On the other hand, it also wasn’t the kind of boring stuff that fills many newspapers.
With the Register’s new weekly newspapers, we’re trying to serve our readers’ needs. When you understand the narrative of a real reader’s life, you begin to realize that a whole lot of our industry’s woes have a whole lot less to do with the Internet and a whole lot more to do with newsrooms being just a bit disconnected with what people really want and need.
We run more public record information – business licenses, real estate transactions, arrest reports – in these weekly newspapers than any other print product I’ve ever seen. But we definitely aren’t trying to be the paper of record. We’re trying to be the paper of interesting.
As a good friend of mine once told me, so many papers fill their pages with things that they feel should be there – things that are CYA stories, things that are perceived as important by most newsroom folks, but maybe aren’t really all that interesting to most readers – rather than with things people might actually want to read. We don’t really have that problem with our weeklies.
It’s a given that we’re going to cover the news. But who is going to tell you where to get great cupcakes for your kid’s birthday party or what the best janitor in Orange County says is the most effective way to clean windows, or which local restaurants have those cool new Coke machines? We are. And we’re going to do it in way that makes you smile. Maybe even laugh.

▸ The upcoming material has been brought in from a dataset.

["Nd", 0.0772, 0.9177, 0.5454], ["O", 0.5539, 0.3052, 0.5414], ["Nd", 0.9026, 0.5464, 0.7425], ["O", 0.2904, 0.4275, 0.9535], ["O", 0.1306, 0.6334, 0.9704], ["O", 0.6855, 0.9682, 0.6372], ["O", 0.5296, 0.3169, 0.9447], ["O", 0.2831, 0.7751, 0.8986]]}, "structure_after_r2scan": {"lattice_angstrom": [[10.9, 0.0, 0.0], [0.0, 10.9, 0.0], [0.0, 0.0, 30.921]], "sites_fractional": [["Ga", 0.0223, 0.0199, 0.4478], ["Ga", 0.2435, 0.227, 0.4468], ["Ga", 0.0092, 0.5148, 0.4373], ["Ga", 0.2555, 0.764, 0.4404], ["Ga", 0.4955, 0.9927, 0.432], ["Ga", 0.7208, 0.2218, 0.4448], ["Ga", 0.5085, 0.5159, 0.4349], ["Ga", 0.7423, 0.7288, 0.4448], ["P", 0.1292, 0.3687, 0.4011], ["P", 0.3706, 0.127, 0.3945], ["P", 0.1234, 0.8833, 0.398], ["P", 0.3724, 0.6311, 0.3953], ["P", 0.6239, 0.369, 0.3985], ["P", 0.8723, 0.1224, 0.4024], ["P", 0.6379, 0.871, 0.3979], ["P", 0.8711, 0.6248, 0.3958], ["Ga", 0.9982, 0.2486, 0.3557], ["Ga", 0.2468, 0.999, 0.352], ["Ga", 0.0024, 0.7536, 0.3538], ["Ga", 0.2475, 0.4981, 0.354], ["Ga", 0.4987, 0.2503, 0.3521], ["Ga", 0.7554, 0.0016, 0.3536], ["Ga", 0.5038, 0.7515, 0.3528], ["Ga", 0.7481, 0.4966, 0.3527], ["P", 0.125, 0.125, 0.3084], ["P", 0.375, 0.375, 0.3084], ["P", 0.125, 0.625, 0.3084], ["P", 0.375, 0.875, 0.3084], ["P", 0.625, 0.125, 0.3084], ["P", 0.875, 0.375, 0.3084], ["P", 0.625, 0.625, 0.3084], ["P", 0.875, 0.875, 0.3084], ["Ga", 0.0, 0.0, 0.2644], ["Ga", 0.25, 0.25, 0.2644], ["Ga", 0.0, 0.5, 0.2644], ["Ga", 0.25, 0.75, 0.2644], ["Ga", 0.5, 0.0, 0.2644], ["Ga", 0.75, 0.25, 0.2644], ["Ga", 0.5, 0.5, 0.2644], ["Ga", 0.75, 0.75, 0.2644], ["P", 0.125, 0.375, 0.2203], ["P", 0.375, 0.125, 0.2203], ["P", 0.125, 0.875, 0.2203], ["P", 0.375, 0.625, 0.2203], ["P", 0.625, 0.375, 0.2203], ["P", 0.875, 0.125, 0.2203], ["P", 0.625, 0.875, 0.2203], ["P", 0.875, 0.625, 0.2203], ["Ga", 0.0, 0.25, 0.1763], ["Ga", 0.25, 0.0, 0.1763], ["Ga", 0.0, 0.75, 0.1763], ["Ga", 0.25, 0.5, 0.1763], ["Ga", 0.5, 0.25, 0.1763], ["Ga", 0.75, 0.0, 0.1763], ["Ga", 0.5, 0.75, 0.1763], ["Ga", 0.75, 0.5, 0.1763], ["P", 0.125, 0.125, 0.1322], ["P", 0.375, 0.375, 0.1322], ["P", 0.125, 0.625, 0.1322], ["P", 0.375, 0.875, 0.1322], ["P", 0.625, 0.125, 0.1322], ["P", 0.875, 0.375, 0.1322], ["P", 0.625, 0.625, 0.1322], ["P", 0.875, 0.875, 0.1322], ["Ga", 0.0053, 0.9993, 0.0879], ["Ga", 0.2504, 0.2473, 0.0832], ["Ga", 0.9974, 0.5007, 0.0861], ["Ga", 0.2521, 0.748, 0.0877], ["Ga", 0.497, 0.0016, 0.0869], ["Ga", 0.7472, 0.2554, 0.0903], ["Ga", 0.4991, 0.496, 0.088], ["Ga", 0.7549, 0.7475, 0.0886], ["P", 0.1116, 0.3712, 0.0393], ["P", 0.3812, 0.1196, 0.0355], ["P", 0.1354, 0.8783, 0.0426], ["P", 0.3765, 0.6188, 0.0434], ["P", 0.6238, 0.3714, 0.0429], ["P", 0.8759, 0.1351, 0.0483], ["P", 0.6258, 0.8685, 0.0473], ["P", 0.8792, 0.6345, 0.0393], ["Ga", 0.9566, 0.268, 0.9952], ["Ga", 0.2867, 0.9576, 0.9918], ["Ga", 0.0309, 0.7439, 0.9968], ["Ga", 0.2298, 0.5139, 0.001], ["Ga", 0.5433, 0.2159, 0.9946], ["Ga", 0.7506, 0.0053, 0.0117], ["Ga", 0.5043, 0.747, 0.001], ["Ga", 0.734, 0.5152, 0.0015], ["O", 0.6791, 0.3458, 0.7374], ["O", 0.5016, 0.7629, 0.7484], ["O", 0.8005, 0.7323, 0.5007], ["O", 0.3486, 0.2627, 0.4966], ["Ti", 0.3741, 0.4085, 0.5417], ["O", 0.1645, 0.1142, 0.8117], ["O", 0.1633, 0.8695, 0.8025], ["O", 0.7121, 0.5101, 0.5346], ["Nd", 0.8426, 0.1818, 0.7322], ["O", 0.6111, 0.6311, 0.4606], ["O", 0.8327, 0.0528, 0.8933], ["O", 0.3921, 0.8864, 0.4617], ["O", 0.2405, 0.555, 0.8819], ["O", 0.4684, 0.4844, 0.493], ["Ti", 0.6268, 0.4136, 0.7901], ["Ti", 0.423, 0.4077, 0.9195], ["Ti", 0.5751, 0.3017, 0.6899], ["Ti", 0.1107, 0.656, 0.6774], ["Ti", 0.4694, 0.5763, 0.6317], ["Ti", 0.8701, 0.4414, 0.9126], ["Ti", 0.7214, 0.2954, 0.5512], ["O", 0.0447, 0.6934, 0.8553], ["Ti", 0.6258, 0.6589, 0.9059], ["O", 0.244, 0.7565, 0.5021], ["Ti", 0.2439, 0.0778, 0.6854], ["O", 0.3504, 0.7008, 0.6445], ["O", 0.6906, 0.2137, 0.6587], ["O", 0.2626, 0.385, 0.765], ["O", 0.023, 0.807, 0.94], ["O", 0.9848, 0.2928, 0.7727], ["O", 0.7053, 0.8322, 0.8013], ["O", 0.4931, 0.1853, 0.7123], ["O", 0.4734, 0.5704, 0.9016], ["Ti", 0.574, 0.5949, 0.5217], ["O", 0.8418, 0.3941, 0.9715], ["Ti", 0.4816, 0.1653, 0.5127], ["O", 0.9187, 0.8793, 0.7], ["O", 0.8397, 0.9419, 0.9654], ["O", 0.9463, 0.0063, 0.7782], ["Ti", 0.0099, 0.9992, 0.935], ["O", 0.5991, 0.042, 0.8765], ["O", 0.6026, 0.65, 0.64], ["Nd", 0.7816, 0.7582, 0.6527], ["O", 0.1068, 0.3298, 0.8512], ["O", 0.1572, 0.0162, 0.6341], ["Ti", 0.8598, 0.6188, 0.5368], ["O", 0.6226, 0.6386, 0.97], ["O", 0.7381, 0.6925, 0.7303], ["O", 0.5579, 0.6973, 0.844], ["O", 0.415, 0.8637, 0.849], ["O", 0.4733, 0.5317, 0.5715], ["O", 0.2917, 0.0191, 0.7397], ["O", 0.3236, 0.3548, 0.5952], ["Ti", 0.2184, 0.3609, 0.6406], ["Ti", 0.6129, 0.1471, 0.8282], ["O", 0.9069, 0.1308, 0.6561], ["Ti", 0.7513, 0.068, 0.6264], ["O", 0.5806, 0.1225, 0.4652], ["O", 0.5237, 0.5307, 0.7721], ["O", 0.0373, 0.6879, 0.5489], ["Nd", 0.5172, 0.9684, 0.7223], ["Ti", 0.3706, 0.6866, 0.8575], ["O", 0.0332, 0.4848, 0.9166], ["O", 0.8973, 0.9387, 0.6138], ["O", 0.7237, 0.1349, 0.5732], ["O", 0.7574, 0.5676, 0.9004], ["Nd", 0.9522, 0.1634, 0.8417], ["O", 0.9799, 0.5189, 0.4972], ["O", 0.4083, 0.8558, 0.9719], ["O", 0.7315, 0.9916, 0.7343], ["Ti", 0.0047, 0.9721, 0.6606], ["O", 0.1356, 0.6271, 0.449], ["Ti", 0.5797, 0.8835, 0.8427], ["O", 0.2778, 0.8691, 0.5733], ["Ti", 0.1221, 0.3724, 0.7925], ["Nd", 0.3388, 0.5598, 0.7378], ["O", 0.2621, 0.2399, 0.6767], ["Ti", 0.133, 0.6095, 0.5096], ["Ti", 0.7166, 0.9916, 0.9231], ["O", 0.8523, 0.3223, 0.8782], ["O", 0.2366, 0.4906, 0.529], ["Ti", 0.0932, 0.7088, 0.7977], ["O", 0.8941, 0.3686, 0.6898], ["O", 0.9984, 0.1623, 0.9518], ["O", 0.9757, 0.9402, 0.4955], ["O", 0.7429, 0.5237, 0.8005], ["O", 0.0668, 0.5304, 0.7869], ["O", 0.8226, 0.3613, 0.5929], ["O", 0.331, 0.3188, 0.8842], ["Ti", 0.2799, 0.8521, 0.631], ["O", 0.0484, 0.9999, 0.8793], ["O", 0.9534, 0.6232, 0.68], ["Ti", 0.6254, 0.6872, 0.7742], ["O", 0.7744, 0.2753, 0.4975], ["O", 0.5092, 0.7547, 0.5334], ["O", 0.2043, 0.5091, 0.6698], ["O", 0.3683, 0.9619, 0.6634], ["O", 0.4368, 0.0211, 0.5333], ["O", 0.4763, 0.4456, 0.6726], ["Ti", 0.1393, 0.0073, 0.7701], ["Ti", 0.1816, 0.4099, 0.8962], ["O", 0.5539, 0.3042, 0.8283], ["O", 0.3006, 0.6547, 0.8085], ["O", 0.5415, 0.0206, 0.7987], ["O", 0.1143, 0.8019, 0.6447], ["O", 0.6565, 0.8318, 0.9019], ["O", 0.7593, 0.1716, 0.8049], ["O", 0.9479, 0.7414, 0.7747], ["O", 0.1906, 0.0027, 0.9448], ["O", 0.0687, 0.3239, 0.6207], ["O", 0.0834, 0.0609, 0.7104], ["Nd", 0.253, 0.9909, 0.8705], ["O", 0.8293, 0.6768, 0.5879], ["Ti", 0.117, 0.687, 0.9069], ["Ti", 0.9115, 0.3028, 0.6385], ["Ti", 0.8414, 0.8861, 0.758], ["O", 0.646, 0.0907, 0.9719], ["O", 0.1649, 0.6919, 0.7304], ["O", 0.1369, 0.1234, 0.4697], ["Ti", 0.3854, 0.8562, 0.5229], ["Nd", 0.0504, 0.8925, 0.5564], ["O", 0.544, 0.2879, 0.5468], ["Nd", 0.8875, 0.5302, 0.7447], ["O", 0.2837, 0.4213, 0.9542], ["O", 0.1447, 0.6352, 0.9729], ["O", 0.6613, 0.9494, 0.6479], ["O", 0.5294, 0.3142, 0.947], ["O", 0.2499, 0.7787, 0.8926]]}, "definitions": "The barrier for holes is the channel's valence edge less the insulator's, and that for electrons is the insulator's conduction edge less the channel's. By our own rule, the glass's valence edge passes over one filled level for every 20 anions, which in oxides usually puts it 0.2 to 0.7 eV under the highest, and with nitrogen can put it further. Its conduction edge passes over up to as many empty levels that are spread over fewer than ten atoms.", "run_times": ["r²SCAN and HSE06 on the channel's crystal in our DFT code (8 atoms): 15 s on 16 vCPUs (AMD EPYC).", "melt, quench and vibrations of the glass with PET-MAD, 6 runs (116 atoms): 944 to 1,471 s each on 4 vCPUs (Intel Xeon).", "r²SCAN relaxation of the glass in our DFT code, 6 runs (116 atoms): 334 to 1,720 s each on 16 vCPUs (AMD EPYC, Intel Xeon).", "levels of the glass in our DFT code, once with HSE06 and twice with dielectric-dependent PBE0, 6 runs (116 atoms): 330 to 519 s each on 16 vCPUs (AMD EPYC).", "melt and quench of the insulator on the channel with PET-MAD, 10 runs (216 atoms): 492 to 1,669 s each on 16 vCPUs (AMD EPYC, Intel Xeon).", "r²SCAN relaxation of the stack in our DFT code, 10 runs (216 atoms): 190 to 323 s each on 16 vCPUs (AMD EPYC, Intel Xeon)."]}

People should smile when they read the newspaper. They’ve gotten too accustomed to shaking their head in disgust when they open our pages. I’m not saying that we have to publish lots of fluff, but we shouldn’t be afraid of being pleasant.
Our readers have been telling us for years that they want more good news in our papers, that they get burned out on the constant doom and gloom. Yet most newspapers have ignored that request. Why? Are we afraid we won’t be taken seriously by the industry if we tell the good news stories? We’re not afraid to tell the good news stories – our weeklies are full of them. And our readers tell us they love them.
From 1940 to 2010, combined US newspaper circulation was essentially flat while US household growth exploded. The Internet destroyed our business model, but the decline of newspaper readership has less to do with the Internet than it does newsrooms simply not knowing how to serve their readers. We aren’t going to make that mistake here.